Direct radiative forcing due to aerosols in Asia during March 2002

Abstract

The Asian dust aerosol model (ADAM) and the aerosol dynamic model including the gas–aerosol interaction processes together with the Column Radiation Model (CRM) of Community Climate Model 3 and the output of the fifth generation of meso-scale model (MM5) in a grid 60 × 60 km 2 in the Asian domain (70–150E, Equator-50N) have been employed to estimate direct radiative forcing of the Asian dust and the anthropogenic aerosols including the BC, OC, secondary inorganic aerosol (SIA), mixed type aerosol (dust + BC + OC + SIA) and sea salt aerosols at the surface, the top of atmosphere (TOA) and in the atmosphere for the period of 1–31 March 2002 during which a severe Asian dust event has been occurred in the model domain.
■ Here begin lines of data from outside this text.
Na2SiS3 in P21/c
functional: ML-r2SCAN meta-GGA
electronic permittivity by r2SCAN: 3.65

Cs2AgF4 in Cmce
functional: ML-r2SCAN and HSE06
electronic permittivity: 2.62

La7Tl2Ag7S15 in R3m
functional: ML-r2SCAN meta-GGA
electronic permittivity by r2SCAN: 6.60

AgPdF5 in C2/c
functional: ML-HSE06 hybrid DFT
electronic permittivity: 5.68

Rb6CrMoO8 in P1
functional: ML-r2SCAN meta-GGA
electronic permittivity by r2SCAN: 2.95

Sr3CrSbO7 in P4/nbm
functional: ML-r2SCAN+U and HSE06
electronic permittivity: 3.82

Rb2AgF3 in C2/c
functional: ML-r2SCAN meta-GGA
electronic permittivity: 2.35

Na2CdO2 in Imm2
functional: ML-r2SCAN meta-GGA
electronic permittivity: 3.68

SrNiTeO6 in P312
functional: ML-HSE06 hybrid DFT
electronic permittivity: 4.32

BaTa2O6 in P42/mnm
functional: ML-HSE06 hybrid DFT
electronic permittivity: 4.28

La3LuO6 in Ia-3
functional: ML-HSE06 hybrid DFT
electronic permittivity: 3.73

Al3TcO6 in P2/c
functional: ML-HSE06 hybrid DFT
electronic permittivity: 4.41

Properties predicted by machine learning for real and hypothetical materials (not calculations):

Compound & Symmetry & Case & Method & Remark & Result \\
\hline
Nd2Pd2O5 & P42/m & neutral Pd vacancy, Pd-rich & ML-r2SCAN+U & - & ΔE$_{f}$ 2.89 eV \\
SrNbRhAs$_{2}$ & I-4m2 & - & ML-HSE & - & estimated bandgap energy 0.00 eV \\
amorphous Co$_{52}$La$_{30}$Ge$_{18}$ & - & - & ML-r²SCAN & a learned potential made the glass & mass density ρ$_{m}$ 7.33 g/cm³ \\
InAs0.1875P0.8125/Al0.3125Ga0.6875P0.625Sb0.375 on GaAs(001) & - & - & ML-HSE06 + SOC & this method failed a lab check & valence band discontinuity ΔE$_{v}$ (positive if higher in InAs$_{0.1875}$P$_{0.8125}$) -0.31 eV \\
ZrSiTe–single-layer PbI$_{2}$ interface & - & - & ML-r2SCAN+rVV10 & - & unrelaxed W$_{sep}$ 0.19 J m⁻² \\
Ir2MoSi & P4/mmm & - & ML-r²SCAN & - & estimated bandgap energy 0.00 eV \\
amorphous Si$_{0.47}$Y$_{0.45}$Al$_{0.08}$O$_{1.37}$N$_{0.24}$ & - & - & ML-r2SCAN+rVV10 & a learned potential made the glass & Young's modulus of elasticity 108 GPa \\
Cr$_{2}$(TeO$_{3}$)$_{3}$ & P6$_{3}$/m & neutral O-site vacancy (VO), O-rich & ML-r²SCAN & - & ΔE$_{f}$ 3.06 eV \\
HfFeCo2B & P4/mmm & - & ML-r²SCAN & - & average linear thermal expansivity at T = 300 K 8.3 ppm/K \\
Pt(111) (Fm-3m)/AgCuS(100) (Cmcm) stack & - & - & ML-r2SCAN+rVV10 with HSE06 band edges & this method failed a lab check & Schottky barrier height for electrons 0.67 eV \\
BaCdAsF & P4/nmm & (001) slab, from the bulk band edges & ML-r2SCAN+rVV10 & - & valence band maximum below the vacuum level 3.58 eV \\
amorphous Se$_{58}$Ga$_{22}$Te$_{20}$ & - & - & ML-r²SCAN & a learned potential made the glass & DC dielectric constant 17.0 \\
lutetium pyrosilicate & P2$_{1}$/c & (100) slab, from the bulk band edges & ML-HSE & - & valence band maximum below the vacuum level 8.87 eV \\
amorphous Se$_{56}$Sb$_{17}$Ge$_{15}$Si$_{12}$ & - & - & ML-r2SCAN+D3 & a learned potential made the glass & formation energy per atom -0.22 eV atom⁻¹ \\
double-layer Ba(OH)$_{2}$(H$_{2}$O) & - & - & ML-r2SCAN+rVV10 & this method failed a lab check & W$_{sep}$ 0.578 J m⁻² \\
LuGa$_{2}$Sn & Fm-3m & (100) slab & ML-r²SCAN & - & surface energy 0.65 J m⁻² \\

Compound	Symmetry	Theory	Remark	Predicted E_g^dir [eV]
triclinic Cu3H3Rh3S3O14	P-1, triclinic	ML-r2SCAN+U	-	1.04
tetragonal PtBa2S	P4/mmm, tetragonal	ML-HSE	-	1.77
orthorhombic C6H4O10S2Zn	Ibam, orthorhombic	ML-r2SCAN+rVV10	-	3.55
Mg3Be8Ge4P10	P-3	ML-HSE	-	1.36
tetragonal Sr2Ba2Sb2S	I4/mmm, tetragonal	ML-r2SCAN+rVV10	-	0.98
Co2LiPSe6	P-1	ML-r2SCAN+rVV10	-	0.69
monoclinic CeFr3F7	Cm, monoclinic	ML-r²SCAN	-	3.07
monoclinic RuBa2F7	C2/m, monoclinic	ML-r2SCAN+U	-	1.32
triclinic C13H14Tb2O6S	P-1, triclinic	ML-HSE	4f levels left out	4.34
monoclinic BiBO3	Pc, monoclinic	ML-r2SCAN+U	-	3.82
hexagonal AlHoCO	P63mc, hexagonal	ML-r²SCAN	4f levels left out	2.70
SnTeS4	P-3m1	ML-GW (G₀W₀@r2SCAN)	-	1.52
cubic Rb2SiCl6	Fm-3m, cubic	ML-HSE	-	4.48
trigonal Si5P3H	P-3m1, trigonal	ML-HSE	-	1.75
rhombohedral CoYB2O6	R3, rhombohedral	ML-r2SCAN+U	-	2.46
orthorhombic Rh2BaO6	Ibam, orthorhombic	ML-GGA-PBEsol	-	0.29
monoclinic CaCs6Cl8	Cm, monoclinic	ML-HSE	-	6.04
triclinic C30H24F2ZnN4O2	P-1, triclinic	ML-r2SCAN+rVV10	-	2.28
YInSnO4	Cmcm	ML-r²SCAN	-	1.70
monoclinic BaSe2F10	C2/c, monoclinic	ML-r2SCAN+rVV10	-	5.42
monoclinic TiMn2BaSi2O10	P21/m, monoclinic	ML-HSE	-	2.98
monoclinic Al4As2Se3	C2, monoclinic	ML-HSE	-	2.46
rhombohedral RhRb7I7F16	R-3m, rhombohedral	ML-HSE	-	1.17
MgHfBr6	R-3	ML-HSE	-	4.23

Estimates, from a fitted model

# ML-estimated formation energy [eV/atom]
As₂Mn: -0.27
Ag₁₄Cr₂Nb₂O₁₅: -1.15
MnK₇O₄: -1.35
OS₃: -0.39
PdFe₂: -0.07
NaMgN: -0.54
SiSnPd: -0.40
PbH₃CCl₃: -0.57
CdAgCl3: -1.06
SnTb₃Se₃F₅: -3.04
CdLi: -0.28
CuSb: -0.03
CrCl4 (C2/m): -1.09
Si₀.₀₂PdO₀.₉₈: -0.66
In₃O: -0.61
TaNaI₆ (P2₁/c): -0.72
Mn₃N₁.₅₆O₀.₃₉: -0.60
Pb2Pt: -0.24
Cr3Se: -0.24
Ba3Ga0.23Co1.77O6: -2.34
Ta₀.₉₇V₀.₀₃C₀.₉₉₆: -0.73
TiO₇Cl₂: -0.79
K₂Se₂: -1.10
MnK₂O₃: -1.90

At the ML-HSE level, a (011) slab of NbTl₂KO₄ in Pmn2₁, #31 (from the bulk band edges) shows an ionization energy of 5.06 eV. According to ML-r²SCAN, Ti4ZnBi in Cmmm has a plasma frequency of 2.76 eV. At the ML-GGA-PBEsol level, PtMn₃O₆ in P-6, #174 shows a bulk modulus of 188 GPa. According to ML-HSEsol, Ga₂NiTe₄ in I-4, #82 has an energy of formation of -0.30 eV/atom. At the ML-r²SCAN level, Y3HfMg6Zr2Rh7 in P4/mbm shows a plasma energy in r2SCAN of 2.78 eV. According to ML-DD-RSH-CAM with spin-orbit coupling, InBN2 in Pna21 has an estimated band gap of 3.04 eV. According to ML-r²SCAN+rVV10 with HSE06 band edges, the I-4 Ni₃P(110)/P3₂21 CaIr₂P₂(10-10) interface (remark: this method failed a lab check) has an electron barrier of 0.57 eV. According to ML-r²SCAN, ZnLaSi₃ in I4mm, #107 has an estimated band gap of 0.00 eV.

Estimates, from a fitted model

For each compound: ML-estimated fundamental band gap [electron volts]; ML-estimated Debye temperature θ_D [K]; ML-estimated coefficient of thermal conductivity [W/(m K)]; ML-estimated bulk modulus [GPa]; ML-estimated formation enthalpy [eV/atom]
P2I3Pt4: 1.34, 140, 2.4, 43.0, -0.34
K2CuBr4: 1.70, 140, 1.0, 15.1, -1.4
Ba2SmTa0.96Sb0.04O6: 4.33, 380, 2.3, 147, -3.4
Ag2GeS2.9O0.1: 1.99, 210, 0.24, 52, -0.32
Bi4Pb7O13 (C2/m, monoclinic): 2.48, 170, 1.4, 30.8, -1.2
strontium thioaluminate: 4.96, 340, 2.3, 41.8, -1.7
Ca12Co3N11: 0.91, 440, 3.7, 85, -0.9
AlAgGeSe4: 2.22, 210, 0.71, 38.1, -0.57
Rb2MnRu2O7: 0.73, 260, 2.3, 47.3, -1.6
Cs3SbMo2O9: 3.49, 190, 1.0, 24.6, -2.1
CuInS1.37Se0.63: 1.30, 250, 3.7, 63, -0.58
RbCoPO4: 4.00, 340, 2.2, 42.1, -2.3
In0.53Ga0.37B0.1As: 0.79, 280, 3.7, 72, -0.26
BaAl2Se4: 4.19, 230, 1.4, 31.9, -1.6
Si16H8N2O2F2: 2.00, 380, 3.6, 30.5, -0.51
SrMg2Cl2: 2.66, 300, 25, 35.8, -1.6
Tb3Tm5Se12: 1.55, 230, 1.2, 68, -2.1
CdGa4As4S: 1.43, 300, 5.6, 72, -0.48
K3Ho3Lu5GaS15: 2.62, 250, 1.5, 54, -2.1
CaPdO2: 1.36, 420, 7.2, 119, -2.0
YbH2NO5: 3.93, 340, 2.2, 51, -1.6
GaP0.86Sb0.14: 1.85, 400, 18, 82, -0.45
N0.3C0.7: 3.33, 420, 31, 25.1, 0.33
Cs2AgNdCl6: 4.74, 170, 0.44, 25.9, -2.2
Cs2Li2TiSe4: 2.43, 170, 0.8, 17.7, -1.4
CaPr0.01La1.99S4: 2.69, 290, 1.4, 70, -2.5
Sr0.3Ca0.7Ga2S4: 3.60, 290, 1.6, 43.7, -1.4
Ga0.96Al0.04AsO4: 5.35, 330, 4.9, 38.6, -1.8
NaFeSb2O7: 2.55, 510, 5.4, 156, -1.7
K1.95Na0.05PdSe2: 1.48, 200, 1.5, 30.7, -1.0
LiFe(BrO3)4: 2.78, 280, 1.9, 34.2, -0.41
Ba0.94Sr0.06Cu2GeS4: 2.54, 300, 0.9, 63, -1.0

The results indicate that the ADAM model and the aerosol dynamic model simulate quite well the spatial and temporal distributions of the mass concentration of aerosols with the R 2 value of more than 0.7. The estimated mean total column aerosol mass in the analysis domain for the whole period is found to be about 78 mg m − 2 , of which 66% and 34% are, respectively, contributed by the Asian dust aerosol and all the other anthropogenic aerosols. However, the direct radiative forcing contributed by the Asian dust aerosol is about 22% of the mean radiative forcing at the surface (− 6.8 W m − 2 ), about 31% at the top of atmosphere (− 2.9 W m − 2 ) and about 13% in the atmosphere (3.8 W m − 2 ), suggesting relatively inefficient contribution of the Asian dust aerosol on the direct radiative forcing compared to the anthropogenic aerosols. The aerosol direct radiative forcing at the surface is mainly contributed by the mixed type aerosol (30%) and the SIA aerosol (25%) while at the top of atmosphere it is mainly contributed by the SIA aerosol (43%) and the Asian dust aerosol (31%) with positively (warming) contributed by BC and mixed type aerosols. The atmosphere is warmed mainly by the mixed type aerosol (55%) and the BC aerosol (26%). However, the largest radiative intensity of direct radiative forcing of aerosols is the BC aerosol.